GARLAND, TEXAS - Extra-cold air for bubble cooling and a wider-than-normal die gap are among the keys to running monolayer film with metallocene-based LLDPE at Popst Manufacturing Corp. Battenfeld Gloucester Engi-neering Co. Inc. of Gloucester, Mass., supplied three monolayer film extrusion lines. Two of them, Gloucester Contracool Extruders, are set up to run linear low density polyethylene. They have 41/2-inch-diameter extruders with Gloucester's new Low Profile Die. One of the lines has a 16-inch die. The other die measures 20 inches.
The dies help with quick changeovers, important to the Garland-based custom extruder, which has runs as small as 2,000 pounds.
The third line, used mainly for high density PE film, has a 60 millimeter, grooved feed Contracool and a 7-inch die.
Battenfeld supplied everything, including ex-truders and dies, film towers, slit sealers and the takeoff and a bag-making system, consisting of a 4180 bag machine and a 423 bag separator. Con-air Franklin of Franklin, Pa., supplied a drying and gravimetric batch blending system. The 60,000-square-foot plant has resin delivered by rail.
Because metallocene content makes it harder to push the material through the extruder, each of the LLDPE film extruders has a 250-horsepower motor.
``What normally you would have would be a 150-horse drive on it. That's an off-the-shelf application, and you're going to have a little problem pushing metallocene at 30 percent, because of the torque. It's harder to push,'' said President Fritz Popst. ``You might even see a decrease of output because of that extra push.''
According to Battenfeld, bubble flutter is a common problem when running monolayer metallocene film. But on a recent tour, the bubbles at Popst hardly moved. According to Exxon Chemical Co., metallocene LLDPE resins have a slightly lower melt strength and bubble stability than traditional LLDPE. Fritz Popst said his company has solved that problem is by using colder-than-normal air through the air rings to cool the bubble as it exits the die. The company has a 140-ton Trane chiller.

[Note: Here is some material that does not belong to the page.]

{"atoms": "Si3–Ge4", "group": "GeH₃", "length_ang": 2.39, "bond_order": 0.91, "charge": 0.18, "angle_from_the_leaving_atom": 120}, {"atoms": "Si3–O5", "group": "O(Si)", "length_ang": 1.663, "bond_order": 0.71, "charge": -1.0, "hydrogen_bonds_accepted": 0, "angle_from_the_leaving_atom": 115}, {"atoms": "Si3–F8", "group": "F", "length_ang": 2.274, "bond_order": 0.18, "charge": -0.65, "hydrogen_bonds_accepted": 2, "angle_from_the_leaving_atom": 79}]}, {"point": "intermediate 1", "what": "an adduct", "molecules": "Ge₂Si₃H₁₂O₂F⁻ + HF + 3 H₂O", "free_energy_at_25_C_kJ_per_mol": {"ωB97M-V": 30.0, "PBE0-D3(BJ)": 42.4, "r²SCAN-D4": 31.4, "LC-ωPBE-D3(BJ)": 39.5, "ωB97M-V in C-PCM": 28.3}, "energy_without_thermal_terms_by_ωB97M-V_kJ_per_mol": -41.8, "centre": "Si3", "centre's_charge": 1.19, "centre's_neighbours": [{"atoms": "Si3–Ge7", "group": "GeH₃, which leaves", "length_ang": 2.406, "bond_order": 0.89, "charge": 0.14}, {"atoms": "Si3–O2", "group": "O(Si)", "length_ang": 1.681, "bond_order": 0.68, "charge": -1.0, "hydrogen_bonds_accepted": 0, "angle_from_the_leaving_atom": 113}, {"atoms": "Si3–Ge4", "group": "GeH₃", "length_ang": 2.407, "bond_order": 0.89, "charge": 0.14, "angle_from_the_leaving_atom": 133}, {"atoms": "Si3–O5", "group": "O(Si)", "length_ang": 1.785, "bond_order": 0.51, "charge": -1.02, "hydrogen_bonds_accepted": 1, "angle_from_the_leaving_atom": 90}, {"atoms": "Si3–F8", "group": "F", "length_ang": 1.841, "bond_order": 0.37, "charge": -0.64, "hydrogen_bonds_accepted": 1, "angle_from_the_leaving_atom": 89}]}, {"point": "saddle 2", "what": "Between the two ends of its descents, Si3–Ge7 breaks.", "unstable_mode_per_cm": "37i", "that_mode_mostly_changes": ["Si3–Ge7"], "free_energy_at_25_C_kJ_per_mol": {"ωB97M-V": 42.1, "PBE0-D3(BJ)": 50.4, "r²SCAN-D4": 42.2, "LC-ωPBE-D3(BJ)": 62.5, "ωB97M-V in C-PCM": 39.4}, "energy_without_thermal_terms_by_ωB97M-V_kJ_per_mol": -23.3, "centre": "Si3", "centre's_charge": 1.45, "centre's_neighbours": [{"atoms": "Si3–Ge7", "group": "GeH₃, which leaves", "length_ang": 2.925, "bond_order": 0.36, "charge": -0.24}, {"atoms": "Si3–O2", "group": "O(Si)", "length_ang": 1.656, "bond_order": 0.7, "charge": -0.99, "hydrogen_bonds_accepted": 1, "angle_from_the_leaving_atom": 90}, {"atoms": "Si3–Ge4", "group": "GeH₃", "length_ang": 2.377, "bond_order": 0.9, "charge": 0.17, "angle_from_the_leaving_atom": 83}, {"atoms": "Si3–O5", "group": "O(Si)", "length_ang": 1.665, "bond_order": 0.67, "charge": -0.99, "hydrogen_bonds_accepted": 1, "angle_from_the_leaving_atom": 80}, {"atoms": "Si3–F8", "group": "F", "length_ang": 1.682, "bond_order": 0.52, "charge": -0.62, "hydrogen_bonds_accepted": 0, "angle_from_the_leaving_atom": 174}]}, {"point": "intermediate 2", "what": "an intermediate with the bond broken and a new group on the centre", "molecules": "GeSi₃H₉O₂F + GeH₃⁻ + HF + 3 H₂O", "free_energy_at_25_C_kJ_per_mol": {"ωB97M-V": 18.9, "PBE0-D3(BJ)": 32.4, "r²SCAN-D4": 20.5, "LC-ωPBE-D3(BJ)": 44.8, "ωB97M-V in C-PCM": 22.7}, "energy_without_thermal_terms_by_ωB97M-V_kJ_per_mol": -43.9, "centre": "Si3", "centre's_charge": 1.59, "centre's_neighbours": [{"atoms": "Si3–Ge7", "group": "GeH₃, which leaves", "length_ang": 4.129, "bond_order": 0, "charge": -0.38}, {"atoms": "Si3–O2", "group": "O(Si)", "length_ang": 1.633, "bond_order": 0.73, "charge": -1.0, "hydrogen_bonds_accepted": 1, "angle_from_the_leaving_atom": 67}, {"atoms": "Si3–Ge4", "group": "GeH₃", "length_ang": 2.382, "bond_order": 0.9, "charge": 0.16, "angle_from_the_leaving_atom": 83}, {"atoms": "Si3–O5", "group": "O(Si)", "length_ang": 1.619, "bond_order": 0.76, "charge": -1.0, "hydrogen_bonds_accepted": 0, "angle_from_the_leaving_atom": 74}, {"atoms": "Si3–F8", "group": "F", "length_ang": 1.626, "bond_order": 0.61, "charge": -0.59, "hydrogen_bonds_accepted": 0, "angle_from_the_leaving_atom": 169}]}, {"point": "saddle 3", "what": "Between the two ends of its descents, H28 moves from O10 to Ge7.", "unstable_mode_per_cm": "905i", "that_mode_mostly_changes": ["O10–H28", "Ge7–H28"], "free_energy_at_25_C_kJ_per_mol": {"ωB97M-V": 49.0, "PBE0-D3(BJ)": 55.3, "r²SCAN-D4": 38.3, "LC-ωPBE-D3(BJ)": 64.7, "ωB97M-V in C-PCM": 53.0}, "energy_without_thermal_terms_by_ωB97M-V_kJ_per_mol": -10.9, "centre": "Si3", "centre's_charge": 1.6, "centre's_neighbours": [{"atoms": "Si3–Ge7", "group": "GeH₃, which leaves", "length_ang": 4.173, "bond_order": 0, "charge": -0.17}, {"atoms": "Si3–O2", "group": "O(Si)", "length_ang": 1.619, "bond_order": 0.76, "charge": -1.01, "hydrogen_bonds_accepted": 0, "angle_from_the_leaving_atom": 86}, {"atoms": "Si3–Ge4", "group": "GeH₃", "length_ang": 2.378, "bond_order": 0.91, "charge": 0.17, "angle_from_the_leaving_atom": 70}, {"atoms": "Si3–O5", "group": "O(Si)", "length_ang": 1.632, "bond_order": 0.74, "charge": -1.0, "hydrogen_bonds_accepted": 1, "angle_from_the_leaving_atom": 67}, {"atoms": "Si3–F9", "group": "F", "length_ang": 1.624, "bond_order": 0.61, "charge": -0.59, "hydrogen_bonds_accepted": 0, "angle_from_the_leaving_atom": 169}], "other_changing_bonds": [{"atoms": "Ge7–H28", "length_ang": 1.914, "bond_order": 0.49}, {"atoms": "O10–H28", "length_ang": 1.198, "bond_order": 0.43}]}, {"point": "the products' complex", "molecules": "GeSi₃H₉O₂F₂⁻ + GeH₄ + 3 H₂O", "free_energy_at_25_C_kJ_per_mol": {"ωB97M-V": -106.0, "PBE0-D3(BJ)": -70.9, "r²SCAN-D4": -96.4, "LC-ωPBE-D3(BJ)": -85.6, "ωB97M-V in C-PCM": -99.1}, "energy_without_thermal_terms_by_ωB97M-V_kJ_per_mol": -172.8, "centre": "Si3", "centre's_charge": 1.61, "centre's_neighbours": [{"atoms": "Si3–Ge7", "group": "GeH₄, which leaves", "length_ang": 4.76, "bond_order": 0, "charge": 0.39}, {"atoms": "Si3–O2", "group": "O(Si)", "length_ang": 1.682, "bond_order": 0.67, "charge": -0.99, "hydrogen_bonds_accepted": 1}, {"atoms": "Si3–Ge4", "group": "GeH₃", "length_ang": 2.392, "bond_order": 0.86, "charge": 0.12}, {"atoms": "Si3–O5", "group": "O(Si)", "length_ang": 1.683, "bond_order": 0.66, "charge": -0.99, "hydrogen_bonds_accepted": 1}, {"atoms": "Si3–F8", "group": "F", "length_ang": 1.709, "bond_order": 0.49, "charge": -0.65, "hydrogen_bonds_accepted": 0}, {"atoms": "Si3–F9", "group": "F", "length_ang": 1.773, "bond_order": 0.42, "charge": -0.64, "hydrogen_bonds_accepted": 0}]}], "barrier": {"at_25_C_kJ_per_mol": {"ωB97M-V": 49.0, "PBE0-D3(BJ)": 55.3, "r²SCAN-D4": 42.9, "LC-ωPBE-D3(BJ)": 64.7, "ωB97M-V in C-PCM": 53.0}, "range_over_the_methods_kJ_per_mol": 21.8, "that_range_as_percent_of_ωB97M-V's_barrier": 44, "by_ωB97M-V_it_runs": "from the separate reactants to saddle 3", "its_parts_by_ωB97M-V_kJ_per_mol": {"energy_in_a_vacuum": -66.3, "the_continuum": 55.4, "zero_point_energy": 0.1, "thermal_enthalpy": -2.3, "minus_T_times_entropy": 62.1}, "the_same_rise_by_the_structures'_B3LYP-D4_kJ_per_mol": 65.9}, "rates": [{"celsius": 25, "barrier_by_ωB97M-V_kJ_per_mol": 49.0, "log10_of_the_rate_per_second_with_1_mol_per_L_of_etchant": {"ωB97M-V": 4.2, "PBE0-D3(BJ)": 3.1, "r²SCAN-D4": 5.3, "LC-ωPBE-D3(BJ)": 1.5, "ωB97M-V in C-PCM": 3.5}, "log10_of_the_dilute_rate_constant_from_the_separate_reactants_by_ωB97M-V_L_per_mol_s": 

N179 1.36", "N179": "N180 1.29, N178 1.36", "N180": "N179 1.29, C181 1.38", "H201": "N178 1.01"}, "bader_charges_e": {"N178": -0.84, "N179": -0.05, "N180": -0.53, "H201": 0.45}, "homo_lumo_gap_eV": {"r²SCAN+rVV10": 4.18}}], "vibrations_at_its_top": {"method": "r²SCAN+rVV10, harmonic, with imaginary wavenumbers written as negative", "moving_atoms": "C6H6N3", "zero_point_energy_less_the_reactants_eV": 0.08, "wavenumbers_per_cm": [3206, 3189, 3172, 3155, 1676, 1637, 1602, 1521, 1470, 1428, 1415, 1328, 1284, 1266, 1262, 1217, 1190, 1164, 1146, 1043, 1015, 996, 965, 918, 872, 866, 803, 777, 764, 673, 641, 583, 562, 502, 462, 439, 289, 260, 170, 152, 136, 106, 99, 69, -1157]}, "positions_Å": {"the saddle": "Cu82 -1.46 5.08 12.25; Cu93 -5.77 2.51 12.20; Cu94 -3.66 3.75 12.06; Cu99 -3.66 6.30 12.06; C174 -2.26 6.36 17.65; C175 -3.21 5.46 18.18; C176 -3.91 4.58 17.38; C177 -3.62 4.62 16.02; N178 -4.07 3.87 14.97; N179 -3.41 4.25 13.91; N180 -2.53 5.22 14.15; C181 -2.65 5.50 15.49; C182 -1.96 6.41 16.30; H183 -1.76 7.04 18.32; H184 -3.40 5.47 19.25; H185 -4.65 3.90 17.78; H186 -1.23 7.09 15.89; H200 -5.18 2.28 13.76; H201 -4.86 2.94 14.45", "the surface after the step": "Cu82 -1.49 5.02 12.11; Cu93 -5.77 2.60 12.18; Cu94 -3.63 3.80 12.16; Cu98 -3.62 1.34 12.07; Cu99 -3.63 6.25 12.10; H200 -4.30 2.55 13.10"}, "notes_on_the_results": {"doubts": ["By the surface after the step, Cu86–N192 parted too. The energies include that."]}}], "rates": {"about": "Rates are by transition-state theory, from each named method's energies on r²SCAN+rVV10's structures, with a value for each temperature. The spread is the range of the methods' logarithms. rev-vdW-DF2 and optB88-vdW are close kin, so their agreement shows little. Gases are ideal, with their translation, rigid rotation, symmetry number and spin. Calculated vibrations are r²SCAN+rVV10's harmonic ones, of the whole molecule and of the surface's light atoms that it engages. A small imaginary one counts as real, and any under 50 cm⁻¹ is raised to that. Every site is taken to cover 0.2 nm², to match the calculated one, to ignore its neighbours and to trap each molecule that strikes it while it's empty. Desorption follows from that by detailed balance. “At once” marks a constant over kT/h, about 10¹³ s⁻¹, where this theory fails and no spread is given. A reaction's rate is how fast an unreacted site is converted for good, if that were its only reaction. A layer's group that leaves as a molecule counts as lost only once it's in the gas. The rate includes the wait for a molecule, so it can't exceed the collisions, and methods that all reach that limit may still differ on the barrier. Tunnelling, other conformers and a weakly bound molecule's free gliding are left out, so the spread isn't the whole error. These are single steps on an ideal face, and not rates of growth.", "celsius": [150, 250, 350, 450], "gas_pressure_Pa": 10, "log10_collisions_with_a_site_per_second": [5.3, 5.2, 5.2, 5.1], "reactions": [{"equation": "C₆H₄N₃* + H₂ → benzotriazole + H*", "vibrations": "calculated", "log10_reverse_rate_constant_per_second": {"r²SCAN+rVV10": [2.7, 4.7, 6.0, 7.0], "rev-vdW-DF2": [3.5, 5.3, 6.5, 7.4], "optB88-vdW": [3.3, 5.2, 6.4, 7.3], "spread": [0.8, 0.6, 0.5, 0.4]}, "desorption_of_its_by_product": {"log10_prefactor_per_second_at_250_C": 18.2, "arrhenius_activation_energy_eV_at_250_C": {"r²SCAN+rVV10": 1.35, "rev-vdW-DF2": 1.03, "optB88-vdW": 1.32}, "log10_rate_constant_per_second": {"r²SCAN+rVV10": [2.2, 5.3, 7.3, 8.8], "rev-vdW-DF2": [6.0, 8.3, 9.9, 11.0], "optB88-vdW": [2.5, 5.6, 7.6, 9.0], "spread": [3.8, 3.0, 2.6, 2.2]}}, "log10_chance_that_a_colliding_molecule_reacts_before_it_leaves": {"r²SCAN+rVV10": [-9.7, -7.9, -7.0, -6.3], "rev-vdW-DF2": [-9.5, -8.2, -7.2, -6.6], "optB88-vdW": [-11.1, -8.9, -7.8, -7.0], "spread": [1.6, 1.0, 0.8, 0.7]}, "log10_rate_per_site_per_second": {"r²SCAN+rVV10": [-4.5, -2.7, -1.8, -1.2], "rev-vdW-DF2": [-4.2, -2.9, -2.1, -1.4], "optB88-vdW": [-5.9, -3.7, -2.6, -1.9], "spread": [1.7, 1.0, 0.8, 0.7]}}]}, "notes_on_the_results": {"doubts": ["No bound state of the whole molecule was found."]}, "run_times": ["r²SCAN+rVV10 relaxation, with the learned potential PET-MAD choosing the steps, 5 runs (187 to 201 atoms): 257 to 1,215 s each on 16 vCPUs (AMD EPYC, Intel Xeon).", "r²SCAN+rVV10 single point, with a search for lower electronic states, 8 runs (187 to 201 atoms): 1,116 to 2,838 s each on 16 vCPUs (AMD EPYC, Intel Xeon).", "r²SCAN+rVV10 relaxation of a molecule in the DFT code, with the learned potential PET-MAD choosing the steps, 2 runs (2 to 14 atoms): 15 to 35 s each on 8 vCPUs (AMD EPYC).", "r²SCAN+rVV10 single point of a molecule in the DFT code, with a search for lower electronic states, 2 runs (2 to 14 atoms): 15 to 46 s each on 8 vCPUs (AMD EPYC).", "search for the step's paths with the learned potential PET-MAD and D3(BJ) (201 atoms): 4,436 s on 32 vCPUs (Intel Xeon).", "r²SCAN+rVV10 search for saddles and their ends in the DFT code, with the learned potential PET-MAD choosing the steps (201 atoms): 7,690 s on 16 vCPUs (Intel Xeon).", "anneals by molecular dynamics, and relaxations with a learned potential, and not DFT (187 atoms): 22 s on one shared H100.", "rev-vdW-DF2 single point of a molecule in the DFT code, with a search for lower electronic states, 2 runs (2 to 14 atoms): 9 to 27 s each on 8 vCPUs (AMD EPYC).", "optB88-vdW single point of a molecule in the DFT code, with a search for lower electronic states, 2 runs (2 to 14 atoms): 10 to 26 s each on 8 vCPUs (AMD EPYC).", "RPBE single point of a molecule in the DFT code, with a search for lower electronic states, 2 runs (2 to 14 atoms): 5 to 14 s each on 8 vCPUs (AMD EPYC).", "rev-vdW-DF2 single point, with a search for lower electronic states (199 atoms): 783 s on 16 vCPUs (AMD EPYC).", "optB88-vdW single point, with a search for lower electronic states (199 atoms): 1,473 s on 16 vCPUs (Intel Xeon).", "RPBE single point, with a search for lower electronic states (199 atoms): 679 s on 16 vCPUs (AMD EPYC).", "rev-vdW-DF2 single points on 4 structures in the DFT code, with a search for lower electronic states (201 atoms): 2,850 s on 16 vCPUs (AMD EPYC).", "optB88-vdW single points on 4 structures in the DFT code, with a search for lower electronic states (201 atoms): 5,764 s on 16 vCPUs (Intel Xeon).", "RPBE single points on 4 structures in the DFT code, with a search for lower electronic states (201 atoms): 2,435 s on 16 vCPUs (AMD EPYC).", "r²SCAN+rVV10 force constants by finite differences in the DFT code, 6 runs (187 to 201 atoms): 382 to 5,177 s each on 16 vCPUs (AMD EPYC, Intel Xeon).", "r²SCAN+rVV10 force constants by finite differences in the DFT code, 2 runs (2 to 14 atoms): 29 to 573 s each on 8 vCPUs (AMD EPYC)."]}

Metallocene resins also are more viscous and generate greater heat when using LLDPE screws. Because of the need for cooling, some people advocate higher cooling towers, but Popst said the cooler air-ring allows him to use standard heights.
Exxon officials recommend that air be as cool as possible without causing condensation.
Popst also thinks screw geometry must be an issue. He just
doesn't take it too seriously.
``I'll tell you there are probably 10 trillion different screw designs out there, and more coming,'' he said, laughing.
The plant has room for a fourth film line. Popst also wants to add automation. The company's output rate is so good that employees charged with folding bags and putting them into boxes sometimes have a hard time keeping up. Popst said automating folding could allow the machines to run at least 15 percent faster.